Brief: From the line with "Simulated; not a measurement." through the line with "it, and some", repeat the entries verbatim, both end lines included, and add nothing.

Information provided:
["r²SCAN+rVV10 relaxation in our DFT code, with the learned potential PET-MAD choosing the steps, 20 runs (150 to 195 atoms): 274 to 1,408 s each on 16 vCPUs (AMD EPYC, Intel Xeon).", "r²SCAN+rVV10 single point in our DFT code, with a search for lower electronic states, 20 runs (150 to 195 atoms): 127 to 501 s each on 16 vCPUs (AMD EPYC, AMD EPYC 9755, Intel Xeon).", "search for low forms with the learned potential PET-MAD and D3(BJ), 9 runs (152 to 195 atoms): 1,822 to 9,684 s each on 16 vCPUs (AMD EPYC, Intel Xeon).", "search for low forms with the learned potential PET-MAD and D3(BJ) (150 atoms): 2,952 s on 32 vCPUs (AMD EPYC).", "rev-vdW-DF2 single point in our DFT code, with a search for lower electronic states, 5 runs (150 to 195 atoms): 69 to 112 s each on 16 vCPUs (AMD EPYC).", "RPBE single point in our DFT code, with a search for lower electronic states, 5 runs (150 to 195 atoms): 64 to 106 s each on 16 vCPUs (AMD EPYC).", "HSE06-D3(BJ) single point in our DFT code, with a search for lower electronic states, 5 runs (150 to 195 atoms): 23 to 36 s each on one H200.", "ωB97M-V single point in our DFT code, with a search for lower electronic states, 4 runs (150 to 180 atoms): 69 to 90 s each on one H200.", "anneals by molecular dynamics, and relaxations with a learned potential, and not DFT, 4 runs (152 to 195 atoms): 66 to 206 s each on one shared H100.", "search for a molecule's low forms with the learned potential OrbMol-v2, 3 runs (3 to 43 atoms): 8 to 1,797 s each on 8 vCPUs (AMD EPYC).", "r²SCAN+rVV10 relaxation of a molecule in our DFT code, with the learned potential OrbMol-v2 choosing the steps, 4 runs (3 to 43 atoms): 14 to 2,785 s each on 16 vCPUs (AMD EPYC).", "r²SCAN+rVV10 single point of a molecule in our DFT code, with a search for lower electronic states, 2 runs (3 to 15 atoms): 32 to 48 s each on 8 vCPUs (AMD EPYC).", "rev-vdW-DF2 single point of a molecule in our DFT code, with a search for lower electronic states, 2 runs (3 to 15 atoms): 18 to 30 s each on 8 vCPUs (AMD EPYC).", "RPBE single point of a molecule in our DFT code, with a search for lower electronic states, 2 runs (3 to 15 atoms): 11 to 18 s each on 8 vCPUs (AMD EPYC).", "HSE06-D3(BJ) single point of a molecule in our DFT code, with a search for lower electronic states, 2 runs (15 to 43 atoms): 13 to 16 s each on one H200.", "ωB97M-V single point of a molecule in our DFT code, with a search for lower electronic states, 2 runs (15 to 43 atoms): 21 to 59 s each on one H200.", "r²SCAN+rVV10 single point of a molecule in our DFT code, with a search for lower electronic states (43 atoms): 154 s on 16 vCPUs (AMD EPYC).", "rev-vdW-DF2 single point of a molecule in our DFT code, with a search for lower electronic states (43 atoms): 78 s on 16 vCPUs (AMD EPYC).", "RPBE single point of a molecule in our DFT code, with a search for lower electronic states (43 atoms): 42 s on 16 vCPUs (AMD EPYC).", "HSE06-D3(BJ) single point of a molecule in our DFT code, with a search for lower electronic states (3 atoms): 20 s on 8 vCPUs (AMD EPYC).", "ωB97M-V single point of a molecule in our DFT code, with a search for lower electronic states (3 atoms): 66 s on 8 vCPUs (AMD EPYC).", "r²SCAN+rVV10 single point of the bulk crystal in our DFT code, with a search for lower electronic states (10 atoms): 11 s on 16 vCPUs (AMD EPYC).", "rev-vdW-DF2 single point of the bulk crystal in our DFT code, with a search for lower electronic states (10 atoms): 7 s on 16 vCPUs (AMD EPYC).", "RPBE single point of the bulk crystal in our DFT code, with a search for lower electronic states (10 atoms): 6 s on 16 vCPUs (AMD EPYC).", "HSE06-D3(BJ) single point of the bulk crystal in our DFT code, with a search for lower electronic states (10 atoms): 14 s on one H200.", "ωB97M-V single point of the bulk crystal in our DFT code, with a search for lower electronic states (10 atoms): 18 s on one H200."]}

---

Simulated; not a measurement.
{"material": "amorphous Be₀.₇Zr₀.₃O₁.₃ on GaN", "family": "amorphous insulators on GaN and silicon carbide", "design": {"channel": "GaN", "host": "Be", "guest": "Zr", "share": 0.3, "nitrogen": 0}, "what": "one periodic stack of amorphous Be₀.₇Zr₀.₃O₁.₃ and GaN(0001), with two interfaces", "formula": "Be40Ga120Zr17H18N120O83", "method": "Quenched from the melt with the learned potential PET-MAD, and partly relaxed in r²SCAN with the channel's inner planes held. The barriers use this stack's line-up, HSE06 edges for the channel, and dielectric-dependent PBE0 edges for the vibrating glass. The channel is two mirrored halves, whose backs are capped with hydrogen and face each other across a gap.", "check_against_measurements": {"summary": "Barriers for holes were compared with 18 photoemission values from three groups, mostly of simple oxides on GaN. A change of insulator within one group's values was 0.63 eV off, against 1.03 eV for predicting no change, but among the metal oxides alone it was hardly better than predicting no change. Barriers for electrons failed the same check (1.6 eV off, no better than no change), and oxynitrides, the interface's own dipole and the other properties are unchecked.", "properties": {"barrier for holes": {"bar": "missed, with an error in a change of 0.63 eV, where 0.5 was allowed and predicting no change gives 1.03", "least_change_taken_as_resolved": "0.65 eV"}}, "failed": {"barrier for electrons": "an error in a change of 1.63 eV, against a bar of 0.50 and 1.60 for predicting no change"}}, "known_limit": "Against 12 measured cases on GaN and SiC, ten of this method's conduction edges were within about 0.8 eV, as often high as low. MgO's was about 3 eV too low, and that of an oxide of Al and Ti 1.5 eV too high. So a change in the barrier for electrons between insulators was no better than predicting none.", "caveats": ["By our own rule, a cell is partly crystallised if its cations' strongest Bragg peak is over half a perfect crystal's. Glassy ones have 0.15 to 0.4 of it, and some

The answer:
Simulated; not a measurement.
{"material": "amorphous Be₀.₇Zr₀.₃O₁.₃ on GaN", "family": "amorphous insulators on GaN and silicon carbide", "design": {"channel": "GaN", "host": "Be", "guest": "Zr", "share": 0.3, "nitrogen": 0}, "what": "one periodic stack of amorphous Be₀.₇Zr₀.₃O₁.₃ and GaN(0001), with two interfaces", "formula": "Be40Ga120Zr17H18N120O83", "method": "Quenched from the melt with the learned potential PET-MAD, and partly relaxed in r²SCAN with the channel's inner planes held. The barriers use this stack's line-up, HSE06 edges for the channel, and dielectric-dependent PBE0 edges for the vibrating glass. The channel is two mirrored halves, whose backs are capped with hydrogen and face each other across a gap.", "check_against_measurements": {"summary": "Barriers for holes were compared with 18 photoemission values from three groups, mostly of simple oxides on GaN. A change of insulator within one group's values was 0.63 eV off, against 1.03 eV for predicting no change, but among the metal oxides alone it was hardly better than predicting no change. Barriers for electrons failed the same check (1.6 eV off, no better than no change), and oxynitrides, the interface's own dipole and the other properties are unchecked.", "properties": {"barrier for holes": {"bar": "missed, with an error in a change of 0.63 eV, where 0.5 was allowed and predicting no change gives 1.03", "least_change_taken_as_resolved": "0.65 eV"}}, "failed": {"barrier for electrons": "an error in a change of 1.63 eV, against a bar of 0.50 and 1.60 for predicting no change"}}, "known_limit": "Against 12 measured cases on GaN and SiC, ten of this method's conduction edges were within about 0.8 eV, as often high as low. MgO's was about 3 eV too low, and that of an oxide of Al and Ti 1.5 eV too high. So a change in the barrier for electrons between insulators was no better than predicting none.", "caveats": ["By our own rule, a cell is partly crystallised if its cations' strongest Bragg peak is over half a perfect crystal's. Glassy ones have 0.15 to 0.4 of it, and some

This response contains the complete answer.